* [SOURCE PASSAGE]
Robinhood’s business model is not a traditional brokerage business model. Robinhood’s marketing suggests their business model is made to avoid brick-and-mortar operations, large work forces, and address what they believe are inefficiencies within the brokerage industry.
Robinhood does earn interest on non-invested cash in customer accounts, as most brokerage firms do, they earn interest on their premium Gold accounts, offer broker assisted trades via telephone for ten dollars and assist in foreign stock transactions for $35-50; and engage in a practice known as Payment for Order Flow.
Payment for Order Flow is a controversial, although common practice in the current finance industry, where a brokerage firm will sell their orders to a High Frequency Trader (HFT) or Market Maker such as Citadel Securities, Two Sigma Securities or Virtu Financial. The High Frequency Trader will take those orders and sell at market for a profit. Usually these profits are tenths of a penny per share which present real value in scale.
Most brokerages use HFT’s strive for price improvement, meaning they want to reduce the spread of the HFT and get their user the best price possible. For example, if a user wanted to purchase a share for $200, the market order might be placed at $200.20 and the HFTs may wait to fill the order at $200.30. Whereas it seems Robinhood users, who seem to be paid much higher than their peers, do not seek price improvement. In the above example, it seems orders through Robinhood at the $200.2 valuation are filled in at $200.5, for the sake of this example, individual shares are small but scaled to the roughly 6 million users on the platform, and the $150 billion in volume traded since the companies founding, the company is making a profit on their trading activity.
There is some confusion through the Securities and Exchange mandatory filing on Payment for Order Flow as Robinhood reports their earnings in a different manner compared to other brokerages, such as E*Trade or TD Ameritrade, which makes a direct comparison of overall earnings difficult.
The biggest critic of Payment for Order Flow is the Securities and Exchange commission (SEC). The SEC has advocated for a “trade-at” rule to combat the behavior of High Frequency Traders.

* [EXERCISE GOAL]
Answer these questions from the text on Robinhood's business model.
1. How much does a broker-assisted trade by telephone cost?
2. Which three firms are given as instances of a High Frequency Trader or Market Maker?
3. What rule has the SEC advocated for to combat the behavior of High Frequency Traders?

* [EXCERPTED RECORDS]
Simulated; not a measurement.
{"formula": "C16H8N4", "space_group": "P2_1/c", "property": "Bader charges", "method": {"name": "r²SCAN+rVV10, with Bader's analysis of the density", "program": "our DFT code", "known_error": "In our tests on over 100 crystals, our DFT code's and VASP's mean charges of an element differed by 0.01 e in the median, and by about 0.3 e at most, in perchlorates, where our DFT code's match a calculation with all the electrons."}, "notes": ["Sites are numbered by element in the order of the structure's list, and are given only where an element's atoms differ by 0.05 e or more.", "A Bader charge is not an oxidation state: in a salt it's usually smaller, and in an alloy it also counts how the atoms share the space.", "Our own script averages the atoms' charges, and gives any maximum of the density on a bond between two like atoms of a non-metal or metalloid to those atoms."], "caution": "The crystal's structure or ground state is in some doubt; see the notes after the results.", "structure": {"cell": {"a": 4.571, "b": 14.278, "c": 8.563, "beta": 88.64}, "sites": [["C", "4e", 0.0198, 0.2279, 0.2703], ["C", "4e", 0.0456, 0.0565, 0.2629], ["C", "4e", 0.1399, 0.1446, 0.3271], ["C", "4e", 0.1674, 0.5569, 0.3528], ["C", "4e", 0.186, 0.7257, 0.3442], ["C", "4e", 0.2803, 0.6402, 0.406], ["C", "4e", 0.3512, 0.5188, 0.9158], ["C", "4e", 0.4427, 0.0693, 0.4809], ["H", "4e", 0.0937, 0.2062, 0.8182], ["H", "4e", 0.2358, 0.0101, 0.8991], ["H", "4e", 0.2776, 0.7099, 0.8876], ["H", "4e", 0.4422, 0.6408, 0.4966], ["N", "4e", 0.1566, 0.5291, 0.8097], ["N", "4e", 0.3463, 0.1509, 0.4421]], "relaxed_in": "r²SCAN+rVV10", "starting_structure": "a measured one from the Crystallography Open Database"}, "values": {"mean_charges_e": {"C": 0.27, "H": 0.08, "N": -1.24}, "charges_of_unlike_sites_e": {"C1": 0.0, "C2": 0.43, "C3": 0.44, "C4": -0.03, "C5": -0.01, "C6": -0.03, "C7": 0.68, "C8": 0.69}, "mean_basin_volumes_Å3": {"C": 9.6, "H": 7.1, "N": 16.5}}, "ground_state": {"method": "r²SCAN+rVV10", "program": "our DFT code", "energy_above_hull_meV_per_atom": 304, "magnetic_order": "none"}, "notes_on_the_results": {"notes": ["The remaining notes are on the crystal's structure and ground state.", "Its volume ends 6% smaller than in the measured structure from which it began. The calculation leaves out thermal and zero-point expansion.", "In our tests on crystals of molecules, so narrow a gap in r²SCAN+rVV10 was typically 25 to 40% narrower than HSE06's, which may itself be too narrow."]}, "run_times": {"this_property": ["Our DFT code, r²SCAN+rVV10 single point with Bader charges (56 atoms, 72 k-points): 32 s on 16 vCPUs (Intel Xeon)."]}}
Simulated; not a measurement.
{"formula": "C6H15NO4", "space_group": "P-3", "property": "refractive index and optical absorption", "method": {"name": "r²SCAN+rVV10 by independent particles, moved to HSE06's gap, without excitons, local fields, phonons or spin–orbit coupling", "program": "dft", "known_error": "In our tests on three crystals of molecules or rare-gas atoms the refractive index was 6 to 9% too high, partly because their relaxed cells are denser than the measured ones."}, "notes": ["The onsets rest on HSE06's gap, which is too narrow in such crystals, and leave out excitons, which lower a real edge and so take back much of that error, or reverse it. In our two tests, that gap lay 0.3 and 0.4 eV above the measured edge of absorption.", "Coordinates of k are in the reciprocal axes of the conventional cell.", "The remaining notes are on the crystal's structure and ground state.", "In a crystal of molecules, the gap in r²SCAN+rVV10 was typically 35 to 45% narrower than by G₀W₀ in our tests."], "values": {"refractive_index_at_long_wavelengths": 1.58, "electronic_permittivity": 2.51, "refractive_index_at_589_nm": 1.6, "refractive_index_at_589_nm_by_polarisation": {"across c": 1.59, "along c": 1.6}, "birefringence_at_long_wavelengths": 0.008, "birefringence_at_589_nm": 0.008, "abbe_number": 79, "onset_of_direct_absorption_at_1_per_μm_eV": 7.48, "onset_above_band_gap_eV": 0.21, "onset_of_direct_absorption_at_10_per_μm_eV": 8.5, "direct_absorption_at_589_nm_per_μm": 0, "efficiency_of_an_ideal_solar_cell_0.5_μm_thick_by_direct_absorption_percent": 0.0}, "structure": {"cell": {"a": 8.126, "c": 6.532}, "sites": [["C", "6g", 0.0556, 0.3281, 0.2328], ["C", "6g", 0.1352, 0.5396, 0.2698], ["H", "6g", 0.0464, 0.5864, 0.1934], ["H", "6g", 0.0797, 0.3018, 0.0738], ["H", "6g", 0.1217, 0.2709, 0.3338], ["H", "6g", 0.1397, 0.5695, 0.4331], ["H", "6g", 0.2049, 0.732, 0.825], ["O", "2d", "1/3", "2/3", 0.9775], ["O", "6g", 0.1412, 0.7677, 0.7199], ["N", "2d", "1/3", "2/3", 0.1906]], "relaxed_in": "r²SCAN+rVV10", "starting_structure": "a measured one from the Crystallography Open Database"}, "ground_state": {"method": "r²SCAN+rVV10", "program": "dft", "energy_above_hull_meV_per_atom": 236, "magnetic_order": "none"}, "notes_on_the_results": {"notes": ["Every transition is moved up by 1.34 eV, which makes the least direct gap 7.39 eV, as in HSE06. The band gap in HSE06 is 7.27 eV, and without phonons nothing is absorbed between the two.", "The transition across r²SCAN+rVV10's least direct gap, at a point near k = (0, 0, 0.11), is weak: its Kane energy 2|p|²/m is 0.03 eV, as a mean over polarisations (0.04 across c and 0.00 along c). That is summed over the 2 transitions within about 0.03 eV of the lowest. The first transition at that point whose mean Kane energy is 1 eV or more lies 1.70 eV higher.", "Some polarisation reaches 1 per μm at 7.46 eV, and at 7.73 eV all of them do, a spread of 0.26 eV. By axis, it is first reached at 7.46 eV across c and 7.73 eV along c.", "Up to 14 eV, the mean ε₂, smoothed by 0.1 eV, has a peak of 3.4 at 12.8 eV.", "The remaining notes are on the crystal's structure and ground state.", "Its volume ends 6% smaller than in the measured structure from which it began. The calculation leaves out thermal and zero-point expansion.", "Another structure of this formula, a measured one (COD 7205614) in space group C2, made of separate C₆H₁₃O₂N and H₂O₂ groups, lies 43 meV per atom below the crystal."]}, "run_times": {"this_property": ["HSE06 single point with band energies (52 atoms, 18 k-points, bands at 4 k-points): 32 s on 16 vCPUs (Intel Xeon).", "r²SCAN+rVV10 single point with independent-particle optics (52 atoms, 48 k-points, 179 bands, k·p interpolation between the k-points): 26 s on 16 vCPUs (Intel Xeon).", "r²SCAN+rVV10 single point with independent-particle optics (52 atoms, 48 k-points, 1 k-point for the optics, 81 empty bands): 13 s on 16 vCPUs (AMD EPYC).", "Together these used 19 vCPU-minutes."]}}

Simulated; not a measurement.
{"formula": "RbSrMoF6", "space_group": "Imma", "property": "band gap", "method": {"name": "HSE06, without phonons or spin–orbit coupling", "program": "dft", "known_error": "In our one test on a magnet of a 4d or 5d metal HSE06's gap was about 2 eV wider than the measured one, and in 44 magnetic insulators of 3d metals it missed by 0.7 eV on average."}, "notes": ["The least direct gap is taken within one spin.", "Excitations within a partly filled d shell can absorb light far below this gap.", "An atomic sphere holds only a third to three quarters of a 4d or 5d ion's spin.", "Coordinates of k are in the reciprocal axes of the conventional cell.", "The remaining notes are on the crystal's structure and ground state.", "The gap in r²SCAN+U may be too narrow, but a U on Mo or W can also open a gap in a crystal that is really a metal.", "r²SCAN+U can choose the wrong magnetic order, or give one to a crystal that really has none."], "caution": "The crystal's structure or ground state is in some doubt; see the notes after the results.", "structure": {"cell": {"a": 7.578, "b": 7.967, "c": 10.671}, "sites": [["Rb", "4e", 0, 0.25, 0.5982], ["Sr", "4a", 0, 0, 0], ["Mo", "4c", 0.25, 0.25, 0.25], ["F", "4e", 0, 0.25, 0.1675], ["F", "4e", 0, 0.25, 0.8803], ["F", "16j", 0.2159, 0.0692, 0.3833]], "relaxed_in": "r²SCAN+U (U = 2.7 eV on Mo)", "starting_structure": "a calculated one from the Alexandria database"}, "values": {"band_gap_eV": 3.59, "gap_type": "between opposite spins", "valence_top_at": "zone-boundary point k = (0, 0, 1)", "conduction_bottom_at": "Γ", "least_direct_gap_eV": 3.84, "least_direct_gap_at": "Γ", "sizes_of_the_largest_moments_within_atomic_spheres_μB": {"Mo": 1.71}}, "ground_state": {"method": "r²SCAN+U", "program": "dft", "energy_above_hull_meV_per_atom": 45, "band_gap_eV": 3.77, "magnetic_order": "ferromagnetic", "kind_of_order_is_decided_in_this_method": false}, "notes_on_the_results": {"notes": ["The valence top is in the majority spin, and the conduction bottom in the other.", "The remaining notes are on the crystal's structure and ground state.", "The magnetic order is undecided, since the lowest states are too close to rank with confidence.", "The gap depends on the order: in r²SCAN+U and on the same k-points, another state, with opposed spins and no net moment, has a gap that is 0.08 eV wider."]}, "run_times": {"this_property": ["HSE06 single point with band energies (18 atoms, 16 k-points, bands at 5 k-points, spin-polarised): 35 s on 16 vCPUs (Intel Xeon).", "PBEsol+U single point (18 atoms, 2×2×2 k-mesh, spin-polarised): 10 s on 4 vCPUs (Intel Xeon).", "HSE06 single point (18 atoms, 16 k-points, spin-polarised): 20 s on 16 vCPUs (Intel Xeon).", "Together these used 15 vCPU-minutes."]}}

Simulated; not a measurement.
{"formula": "La2S3", "space_group": "Pnma", "property": "sound speeds, the Debye temperature, and rough estimates of the thermal conductivity", "method": {"name": "Christoffel's equation for sound, starting from the crystal as relaxed in PBE+D3", "program": "dft", "run_in": "PBE+D3", "by_quantity": ["Debye temperature, longitudinal speed of sound, transverse speed of sound: PBE+D3, from the elastic constants"], "in_general": "The elastic constants, from strained cells in the ground state's own method, give the speeds and the Debye temperature. Cahill's model gives the conductivity of a glass, and Slack's formula a rough one for the crystal, with no scattering calculated and the anharmonicity guessed from Poisson's ratio. In our test on 51 measured crystals, with r²SCAN's elastic constants, Slack's was typically off by a factor of 2.6, either way. The ground state's own program gives the stresses. Our own scripts fit the elastic constants to them, and apply the published formulas."}, "structure": {"cell": {"a": 7.515, "b": 4.127, "c": 15.695}, "sites": [["La", "4c", 0.1443, 0.25, 0.2046], ["La", "4c", 0.2647, 0.25, 0.9558], ["S", "4c", 0.0091, 0.25, 0.3897], ["S", "4c", 0.1455, 0.25, 0.7799], ["S", "4c", 0.3709, 0.25, 0.567]], "relaxed_in": "PBE+D3", "starting_structure": "a measured one from the Crystallography Open Database"}, "values": {"longitudinal_sound_speed_of_a_polycrystal_in_km/s": 4.93, "shear_sound_speed_of_a_polycrystal_in_km/s": 2.68, "Debye_mean_of_the_sound_speeds_in_km/s": 2.98, "highest_sound_speed_in_any_direction_in_km/s": 5.22, "lowest_sound_speed_in_any_direction_in_km/s": 2.41, "acoustic_impedance_of_a_polycrystal_in_MRayl": 25.2, "Debye_temperature_from_the_elastic_constants_in_K": 307, "least_lattice_thermal_conductivity_at_300_K_by_Cahill's_model_in_W/(m_K)": 0.63, "lattice_thermal_conductivity_at_300_K_by_Slack's_formula_in_W/(m_K)": 3.0}, "notes_on_the_results": {"notes": ["Sound, from the elastic constants by the DFT code's PBE+D3: in a polycrystal 4.93 km/s lengthwise and 2.68 in shear, from a bulk modulus of 75.3 GPa, a shear modulus of 36.7 GPa and a density of 5.10 g/cm³. Its acoustic impedance is 25.2 MRayl.", "The three waves' speeds in km/s are 4.54, 2.91 and 2.75 along a; 5.21, 2.91 and 2.70 along b; 4.78, 2.75 and 2.70 along c. Over all directions they range from 2.41 to 5.22.", "Debye temperature: 307 K, from a mean speed of 2.98 km/s, which is over the single crystal's directions and weights the slowest waves most.", "Cahill's model gives 0.63 W/(m K) at 300 K for the conductivity that its lattice would have as a glass, which is roughly the least that it could have.", "Slack's formula gives 3 W/(m K) at 300 K, for 20 atoms in the primitive cell and a Grüneisen parameter of 1.71, which is only guessed from Poisson's ratio, 0.29. No scattering of phonons was calculated."]}, "run_times": {"this_calculation": ["PBE+D3 relaxation in a fixed cell for the elastic constants, 7 runs (20 atoms, 112 k-points): from 11 s (3 steps) to 28 s (4 steps) on 16 vCPUs (AMD EPYC), summing to 2.5 min."]}}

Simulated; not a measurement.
{"formula": "VO(AsO4)", "space_group": "Pna2_1", "property": "electric field gradients and quadrupole couplings", "method": {"name": "r²SCAN", "program": "dft", "known_error": "In our tests on 74 crystals, 83 quadrupole couplings of various elements lay typically 10% from the measured ones, and within 25% four times in five, though small ones can be far off."}, "notes": ["The gradients are for atoms at rest. Vzz is the tensor's principal value of largest size. A coupling is the size of eQVzz/h, for the isotope's tabulated quadrupole moment Q (Stone, IAEA, INDC(NDS)-0833, 2021). A site's number counts its element's sites in the structure's order.", "The remaining notes are on the crystal's structure and ground state.", "The crystal lies 66 meV per atom above another structure of this formula, one built by analogy with a form of VPO₅, in space group Cc.", "In our tests on thirteen oxides of pentavalent V, the gap in r²SCAN was from 13% narrower than the measured one to 30% wider, and more often wider."], "caution": "The crystal's structure or ground state is in some doubt; see the notes after the results.", "values": {"sites": {"V": {"Vzz_1e21_V_per_m2": -4.02, "asymmetry": 0.79, "isotope": "51V", "quadrupole_coupling_size_MHz": 5.06, "highest_NQR_line_MHz": 1.01}, "As": {"Vzz_1e21_V_per_m2": -6.61, "asymmetry": 0.75, "Vzz_axis": "towards a neighbouring O", "isotope": "75As", "quadrupole_coupling_size_MHz": 49.7, "highest_NQR_line_MHz": 27.1}, "O1": {"Vzz_1e21_V_per_m2": -2.61, "asymmetry": 0.52, "isotope": "17O", "quadrupole_coupling_size_MHz": 1.62, "highest_NQR_line_MHz": 0.463}, "O2": {"Vzz_1e21_V_per_m2": 13.6, "asymmetry": 0.22, "isotope": "17O", "quadrupole_coupling_size_MHz": 8.44, "highest_NQR_line_MHz": 2.51}, "O3": {"Vzz_1e21_V_per_m2": 15.2, "asymmetry": 0.05, "isotope": "17O", "quadrupole_coupling_size_MHz": 9.39, "highest_NQR_line_MHz": 2.82}, "O4": {"Vzz_1e21_V_per_m2": 11.2, "asymmetry": 0.09, "isotope": "17O", "quadrupole_coupling_size_MHz": 6.91, "highest_NQR_line_MHz": 2.07}, "O5": {"Vzz_1e21_V_per_m2": 13.8, "asymmetry": 0.24, "isotope": "17O", "quadrupole_coupling_size_MHz": 8.55, "highest_NQR_line_MHz": 2.53}}}, "structure": {"cell": {"a": 11.107, "b": 6.471, "c": 5.259}, "sites": [["V", "4a", 0.0592, 0.1643, 0], ["As", "4a", 0.154, 0.4704, 0.4456], ["O", "4a", 0.0147, 0.0412, 0.2507], ["O", "4a", 0.0925, 0.7066, 0.4628], ["O", "4a", 0.102, 0.3, 0.6485], ["O", "4a", 0.1315, 0.3852, 0.138], ["O", "4a", 0.1962, 1.0016, 0.962]], "relaxed_in": "r²SCAN", "starting_structure": "a calculated one from the Alexandria database"}, "ground_state": {"method": "r²SCAN", "program": "dft", "energy_above_hull_meV_per_atom": 66, "magnetic_order": "none"}, "notes_on_the_results": {"notes": ["By Löwdin's projections, As's p orbital along the axis of Vzz holds 0.63 electrons, and the two across it 0.65 each on average. These counts move charge from anions to cations, so they compare only between sites with like neighbours, and to about 0.03 electron. In our tests an imbalance of under 0.2 electron followed the gradient poorly.", "The remaining notes are on the crystal's structure and ground state.", "Another structure of this formula, a measured one (COD 2229493) in space group P2_1/c, lies 59 meV per atom below the crystal."]}, "run_times": {"this_property": ["r²SCAN single point with electric field gradients (28 atoms, 108 k-points): 19 s on 16 vCPUs (Intel Xeon).", "r²SCAN single point (28 atoms, 108 k-points): 31 s on 16 vCPUs (Intel Xeon).", "Together these used 13 vCPU-minutes."]}}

* [SOLUTION FOR THIS EXERCISE]
1. It costs ten dollars.
2. The three firms are Citadel Securities, Two Sigma Securities and Virtu Financial.
3. The SEC has advocated for a "trade-at" rule.